It depends on the encoding you're talking about. Both UTF-16LE and UTF-32LE have tons of characters ending in null bytes, for example, which trim
removes by default.
The string "a" in UTF-16LE consists of the bytes 0x61
0x00
, and trim
will remove the null byte leaving just 0x61
.
Note that this problem goes the other way too, trim
strips bytes from the beginning of strings as well as the end. If your string "a" is in UTF-16BE it will be encoded as 0x00
0x61
- with trim
again leaving you with just 0x61
.
Example:
$utf16le = iconv("ASCII", "UTF-16LE", "a");
$utf16be = iconv("ASCII", "UTF-16BE", "a");
var_dump(
bin2hex($utf16le),
bin2hex(trim($utf16le)),
bin2hex($utf16be),
bin2hex(trim($utf16be))
);
Output:
string(4) "6100"
string(2) "61"
string(4) "0061"
string(2) "61"
If you're only worried about UTF-8 then no, there aren't any conflicts.
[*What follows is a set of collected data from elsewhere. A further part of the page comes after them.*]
Estimates from a network trained on simulations for materials that may not exist (not calculations).

ML-r2SCAN+U and HSE06 predicts that rhombohedral MoNi<sub>2</sub>ZnO<sub>6</sub> in No. 146 has a largest piezoelectric energy harvesting (PEH) figure of merit of 26.4 GPa.

ML-DFT (r2SCAN) gives rhombohedral rubidium chlorate in No. 160 a largest piezoelectric energy harvesting (PEH) figure of merit of 0.2 GPa.

ML-DFT (r2SCAN) gives monoclinic NaCaBe<sub>2</sub>B<sub>2</sub>Se<sub>6</sub>F in No. 9 a largest piezoelectric energy harvesting (PEH) figure of merit of 1.2 GPa.

ML-r2SCAN+rVV10 and r2SCAN gives hexagonal cadmium selenide in No. 181 a largest piezoelectric energy harvesting (PEH) figure of merit of 1.0 GPa.

ML-r2SCAN+U and HSE06 gives orthorhombic PbNiTe<sub>2</sub>O<sub>6</sub> in No. 36 a largest piezoelectric energy harvesting (PEH) figure of merit of 16.5 GPa.

ML-DFT (r2SCAN) predicts that Ti4TlNO7 in P1 has a largest piezoelectric energy harvesting (PEH) figure of merit of 2.9 GPa.

ML-DFT (r2SCAN) gives monoclinic Sn<sub>4</sub>Mg<sub>9</sub>Ca<sub>3</sub>Sr<sub>4</sub>N<sub>16</sub> in No. 8 a largest piezoelectric energy harvesting (PEH) figure of merit of 4.8 GPa.

ML-DFT (r2SCAN) predicts that Na3Li3CrSCl2O8 in P-43m has a largest piezoelectric energy harvesting (PEH) figure of merit of 2.0 GPa.

ML-DFT (r2SCAN) gives rhombohedral CsMgN<sub>3</sub>O<sub>6</sub> in No. 146 a largest piezoelectric energy harvesting (PEH) figure of merit of 0.3 GPa.

ML-DFT (r2SCAN) predicts that triclinic CrSi<sub>3</sub>As<sub>2</sub> in No. 1 has a largest piezoelectric energy harvesting (PEH) figure of merit of 0.5 GPa.

ML-DFT (r2SCAN) gives monoclinic SnLi<sub>2</sub>SeS<sub>4</sub> in No. 4 a largest piezoelectric energy harvesting (PEH) figure of merit of 0.8 GPa.

ML-DFT (r2SCAN) predicts that rhombohedral Rb<sub>3</sub>B<sub>6</sub>O<sub>10</sub>Cl in No. 160 has a largest piezoelectric energy harvesting (PEH) figure of merit of 1.4 GPa.

ML-r2SCAN+U and HSE06 predicts that hexagonal PbMn<sub>3</sub>O<sub>8</sub> in No. 186 has a largest piezoelectric energy harvesting (PEH) figure of merit of 1.3 GPa.

ML-r2SCAN+U and HSE06 predicts that monoclinic Zr<sub>4</sub>Mo<sub>2</sub>MgO<sub>12</sub> in No. 5 has a largest piezoelectric energy harvesting (PEH) figure of merit of 1.7 GPa.

ML-r2SCAN and HSE06 predicts that CsCrSb2S7 in P21 has a largest piezoelectric energy harvesting (PEH) figure of merit of 0.4 GPa.

ML-r2SCAN+rVV10 and r2SCAN predicts that orthorhombic AlCdGeAs<sub>3</sub> in No. 17 has a largest piezoelectric energy harvesting (PEH) figure of merit of 0.1 GPa.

Crystal	Functional	Result
interface of AlSb with In<sub>0.8125</sub>Al<sub>0.1875</sub>As, strained to GaSb (001)	ML-HSE06 + spin-orbit coupling	predicted bandgap of In<sub>0.8125</sub>Al<sub>0.1875</sub>As 0.535 eV
interface of In<sub>0.5</sub>Al<sub>0.5</sub>As with In<sub>0.125</sub>Al<sub>0.0625</sub>Ga<sub>0.8125</sub>As<sub>0.0625</sub>Sb<sub>0.9375</sub>, strained to GaSb (110)	ML-HSE06 + spin-orbit coupling	predicted bandgap of In<sub>0.125</sub>Al<sub>0.0625</sub>Ga<sub>0.8125</sub>As<sub>0.0625</sub>Sb<sub>0.9375</sub> 0.518 eV
interface of In<sub>0.5</sub>Ga<sub>0.5</sub>As with Al<sub>0.0625</sub>Ga<sub>0.9375</sub>As, strained to In<sub>0.375</sub>Al<sub>0.625</sub>As (001)	ML-HSE06 + spin-orbit coupling	predicted bandgap of Al<sub>0.0625</sub>Ga<sub>0.9375</sub>As 0.89 eV
Si0.25Ge0.71875Sn0.03125/In0.5625Ga0.4375P on Ge0.96875Sn0.03125(001)	ML-HSE06 + spin-orbit coupling	predicted bandgap of In<sub>0.5625</sub>Ga<sub>0.4375</sub>P 1.68 eV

Learned estimates of DFT results for materials that may not exist (not simulated directly).

formula; theory; interface energy [J m⁻²]
Ta2Se contact on 3C-SiC(110); ML-r2SCAN; 1.73
Hf5Sn3 on Si(111); ML-r2SCAN; 0.28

Ir (111)/GaAs (110) interface | ML-r2SCAN+rVV10 with HSE06 band edges (remark: this method failed a lab check) | electron barrier 0.40 eV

ML estimates for real and hypothetical materials.

With ML-r²SCAN+rVV10, we obtain for rhombohedral Bi₂SnMg (space group R3̄m) a C13 of 35 GPa.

## MgCd<sub>4</sub>S<sub>5</sub> in I-4, substitutional phosphorus impurity at the sulfur site, optimal growth conditions for forming the defect
ML-r²SCAN+rVV10 with HSE06 band edges results
remark: further charges may be stable
formation energy with Fermi level in mid gap: 1.35 eV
Learned estimates of DFT results for materials that may not exist:

Task: estimate the ML-r2SCAN+rVV10 result for La5Hf2ScGa7Te4 (space group P-6m2).
Answer: wavelength (dip in reflectance) 510 nm

Q: What does ML-DFT (r2SCAN) give for trigonal Al3GeTe2 (space group P3m1, trigonal) (300 K)?
A: The frequency below which heat is carried (50%) is 48.6 cm-1.

Task: estimate the ML-r2SCAN+rVV10 with HSE06 band edges result for a hydrogen interstitial in spinel Er2MgSe4 (growth conditions giving the lowest defect formation energy) (remark: further charges may be stable).
Answer: formation energy with Fermi level at valence band top (charge -1) 3.37 eV

Task: estimate the ML-DFT (r2SCAN) result for orthorhombic Zr15Co12Ag2IrRh6 (space group Immm, orthorhombic).
Answer: reflectance (550 nm) 52.4 %

Q: What does ML-DFT (r2SCAN) give for orthorhombic Sr15La15Al2Zn9Pt3 (space group Imm2, orthorhombic)?
A: The Poisson ratio is 0.291.

Q: What does ML-r2SCAN shifted to the HSE06 gap + spin-orbit coupling give for orthorhombic TlAgV2Br4 (space group I222, orthorhombic)?
A: The birefringence at 589 nm is 0.071.

Task: estimate the ML-r2SCAN+rVV10 shifted to the HSE06 gap result for triclinic Ga10H13NO6 (space group P1, triclinic).
Answer: Abbe number 22.3

Q: What does ML-DFT (r2SCAN) give for orthorhombic K2FeTe2 (space group Ibam, orthorhombic)?
A: The hole density of states mass is 11.6 m_e.

Q: What does ML-DFT (r2SCAN) give for trigonal ordered K0.5Na0.5BH4 (space group P3m1, trigonal)?
A: The electron mass (along c) is 0.88 m_e.

Task: estimate the ML-DFT (r2SCAN) result for tetragonal Rb2PdH4 (space group P4_2/mnm, tetragonal).
Answer: hole Frohlich coupling 18.5

Q: What does ML-r2SCAN+U give for CoGaF3 (space group C2221)?
A: The Young's modulus is 54 GPa.

Task: estimate the ML-r2SCAN+rVV10 result for monoclinic BaAu2SiSb (space group P2_1/m, monoclinic).
Answer: elastic constant (C33) 111 GPa

Task: estimate the ML-DFT (r2SCAN) result for tetragonal Ga3O4F (space group P4_2/mnm, tetragonal).
Answer: elastic constant (C66) 113.2 GPa

Q: What does ML-hybrid DFT (HSE06) give for triclinic CaPuMnSi2Ge2O12 (space group P-1, triclinic)?
A: The predicted least direct gap is 2.43 eV.

Q: What does ML-r2SCAN+rVV10 shifted to the HSE06 gap give for triclinic C18F14CuO8 (space group P-1, triclinic)?
A: The Abbe number is 23.9.

Q: What does ML-r2SCAN shifted to the HSE06 gap give for Y2ZrS5 (space group Pnma)?
A: The predicted onset above band gap is 0.505 eV.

Neutral V_N in orthorhombic Ca3N3Nb (Cmcm, #63) (N-rich growth conditions) was studied in ML-r2SCAN, where its ΔE_f equals 3.56 eV.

A fitted model's guesses for known or invented materials.

| Compound | Symmetry | Theory | Remark | Result |
|---|---|---|---|---|
| Cs2Hf(NO3)6 | P2_1 | ML-r2SCAN | - | ion-clamped dielectric constant 2.40 |
| double-layer InSe2 | - | ML-r2SCAN+rVV10 | this method failed a lab check | W_sep 0.302 J/m^2 |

It is ASCII compatible and all single byte characters in UTF-8 are in the form of 0xxx xxxx
while all bytes of a multibyte character have their most significant bit set, 1xxx xxxx
, so there is no ambiguity. With UTF-8 trim
using its default character mask is safe.
If you're concerned about other encodings then it's going to depend on what they are. If you try using multibyte characters as part of trim
's character mask you'll definitely run into problems as each byte will be treated individually.